Google's Manual Reviews - Who Goes in the Sandbox?

When thinking about how Google's manual penalties operate, it's easy to have questions about both process & personal disgression. The most common explanation and the one I personally believe, is that Google uses an algorithm that measures link popularity gain and flags particular sites that stand out as having "unnatural" link structures - either in terms of speed of link gain, or location of the incoming links. Once the site has been flagged, a Google employee (probably someone on the team associated with the email address [email protected]) manually reviews the site to determine if the site is "worthy" of the rankings associated with the links.

If this is the case, how does Google decide that Gary Brolsma shouldn't be sandboxed, but your landscaping design site should be. A deep grokking of Google's goals and intent should reveal the answer. Google wants to rank Gary Brolsma because they know it's something people are looking for and want to find. Your landscaping site, on the other hand, doesn't have anything unique from the 30 other landscapers in your town, or th 50,000 other landscapers in your state, so why give you a boost.

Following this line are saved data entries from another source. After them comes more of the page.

| compound | space group | functional | result |
|---|---|---|---|
| triclinic NiRhF7 | P-1 | r2SCAN+U | calculated lowest direct bandgap 0.36 eV |
| Ba2LaSbO6 | Fm-3m | r²SCAN | formation enthalpy -2.85 eV/atom |
| monoclinic FePdCl6 | C2 | r2SCAN+U+rVV10 | net spin moment 0.00 μB per atom |
| monoclinic K2BiScTe4 | P2/c | HSE06 | calculated energy gap 2.35 eV |
| tetragonal Ca4InBr2Cl | I4/mmm | r2SCAN+rVV10 | formation enthalpy -1.43 eV/atom |
| orthorhombic HfTaSi | Fmmm | r²SCAN | net spin moment 0.00 μB per atom |
| YCu5O8Cl | Immm | r²SCAN | calculated energy gap 0.00 eV |
| tetragonal Rb2CuFeCl6 | I4/mmm | r2SCAN+U+rVV10 | D_calc 3.49 g/cc; decomposition energy (negative if stable) 11 meV per atom |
Computed values

crystal, system, method, remark, ΔE_rxn per atom removed (overall reaction) [eV]
(100) face of β-ZrF₄, "reaction Zr* + 4 F* + 4 Sn(acac)2(g) → Zr vacancy + Zr(acac)4(g) + 4 SnF(acac)(g) at a top Zr atom (originally bonded to 6 F), simulation cell with a 1.54 nm² cross-section parallel to the surface", r2SCAN+rVV10, this method missed its lab check on which materials etch, 2.61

{"formula": "HNMe2 adsorbed on bare hexagonal La2O3(0001)", "case": "coverage 0.83 per nm², intact", "xc": "r2SCAN+rVV10", "shortest bond from adsorbate N to surface La [Å]": 2.72}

First-principles data

ZnTe (P6_3mc, No. 186); PBE; calculated smallest direct gap 1.075 eV [lab value: ZnTe (cubic, F-43m): band gap = 2.26 eV (300 K)]
Mg2GeSiO6 (Cc, No. 9); WC; calculated smallest direct gap 3.425 eV
SnSi13 (R3, No. 146), at the lattice parameters of GeSi13; GFN1-xTB (tight binding); calculated smallest direct gap 0.963 eV
SnGe3Si8 (P3m1); B3LYP (remark: doubtful: the step to a band edge, which was taken from another method's bands, may not hold here); calculated smallest direct gap 1.345 eV
GeSi3O8 (C2/m, No. 12); HSE06@PBE; calculated smallest direct gap 5.918 eV
MgCdTe2 (P-4m2, No. 115), ε_[001] = -2.4%, uniaxial; GLLB-SC; calculated smallest direct gap 2.494 eV
SrZrPd2Bi2 (R3m, No. 160); PBE0; calculated smallest direct gap 1.127 eV
AsSbSTe2, 2D form; HSE06+D3(BJ) (remark: doubtful: the k-points may have missed a band edge, or a crossing of bands); calculated smallest direct gap 1.524 eV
First-principles data

With optB88-vdW, we obtain for ordered MoS₀.₂₅Se₀.₇₅Te (P3m1) a calculated occupied-unoccupied gap of 0.000 eV.
With PBE+D3(BJ), we obtain for Bi_Sn in TiSnS₄ (P3m1) (substitution level 1/4) (remark: doubtful: the moment doesn't fit the electron count, so bands are partly filled on this k-mesh) a calculated occupied-unoccupied gap of 0.000 eV.
With PW91, we obtain for the (101̄0) hafnium nitride surface (P6₃/mmc) (5.4 Å thin film) a workfunction of 3.31 eV. In experiments on HfN (Fm-3m), the work function is 3.7 eV.
Calculations on Nb_W in a sheet of Cu₂WP₂Cl₂ (substitution level 1/4) with DFT-r2SCAN yield a lattice parameter a of 7.527 Å, a unit-cell parameter b of 8.006 Å, an out-of-plane distance between the outermost atoms of 2.951 Å, a mean dopant-site bond length (CN = 4) of 2.341 Å and a relative change in area per atom of 0.430 %.
With DFT-PBE, we obtain for a two-dimensional (2D) nanosheet of bismuth sulfide a largest normal-mode wavenumber at the simulation cell's Brillouin-zone center of 291.9 1/cm.
With r2SCAN+rVV10, we obtain for Cd_Fe in CrFeO₃ (R3̄) (substitution level 1/8) a calculated maximum bandgap in the neighbourhood of the Fermi energy of 0.780 eV and a calculated occupied-unoccupied gap of 0.000 eV. Experiment gives undoped CrFeO3 (alloy, R-3c) a band gap of 1.67 eV (diffuse reflectance at room temperature).
Calculations on the (100) surface of HfO2 (P42/nmc) (5.4 Å film) with HSE06@PBE yield a calculated energy gap of 4.29 eV. In the lab, bulk HfO2 (phase not stated) shows a band gap of 5.78 eV.
Calculations on Cl_S in Nb₂CS₂ (R3̄m) (substitution level 1/14) with DFT (LDA) (remark: doubtful: it includes the strain energy of another functional's geometry) yield a substitution energy E_sub of -0.56 eV.
With DFT-r2SCAN, we obtain for the (010) surface of Pt2AgCu4Al3 (Cm) (6.3 Å film) (remark: doubtful: it includes the strain energy of another functional's geometry) a specific surface energy of 1.38 J m-2.
Calculations on the (112̄0) LaHg₂ surface (P6/mmm) (12.5 Å thin film) with WC yield a workfunction of 3.90 eV.
Calculations on Er_Hf in HfSnO₄ (P4̄2₁m) (substitution level 1/4) with DFT-PBEsol (remark: doubtful) yield a substitution energy E_sub of 2.63 eV.
With DFT-PBE, we obtain for neutral Hᵢ in fluorite-type cobalt disilicide (Fm3̄m) (supercell of 24 atoms) a DOS within ~0.4 eV of EF of 0.302 states/eV per atom.
With PBE+D3(BJ), we obtain for ordered Mg₀.₇₅Cd₀.₂₅O (P4̄3m) an incompressibility of 116 GPa.
Calculations on Cu substituting for Co (site 4 of 4) in VCo4Ni3Si4 (Pm) (25% Cu) with DFT-PBEsol yield a DOS within ~0.4 eV of EF of 0.746 states/eV per atom, a DOS spin polarization near EF of -2.00 %, a net spin magnetisation per cell of 1.097 Bohr magnetons and a largest on-site spin moment of 0.337 Bohr magnetons.
With DFT-HSE06, we obtain for the (001) rutile-type silica surface (9.4 Å thin film) a calculated minimum direct band gap of 4.428 eV. As measured, bulk SiO2 (P42/mnm) has an optical gap of 8.75 eV (single crystal, 290 K, optical absorption threshold).
With SevenNet-0 (machine-learned potential), we obtain for the (100) ordered Hg₀.₂Mg₀.₈Te surface (I4̄) (10.2 Å thin film) a specific surface energy of 0.42 J m-2.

In order to get around issues like this, I propose that websites seeking to gain link popularity quickly need at least one, and preferably multiple pieces of phenomenal, unique content - a funny flash movie about landscaping accidents, a page with the most bizzarre, beautiful or wild landscapes in the world, an interactive landscaping map that lets you drag and drop pieces of masonry, plant life & water features onto a virtual landscape. This kind of great content is what can make an unnatural link structure "seem" natural, and what's even better - it can actually build a real, natural link structure, too.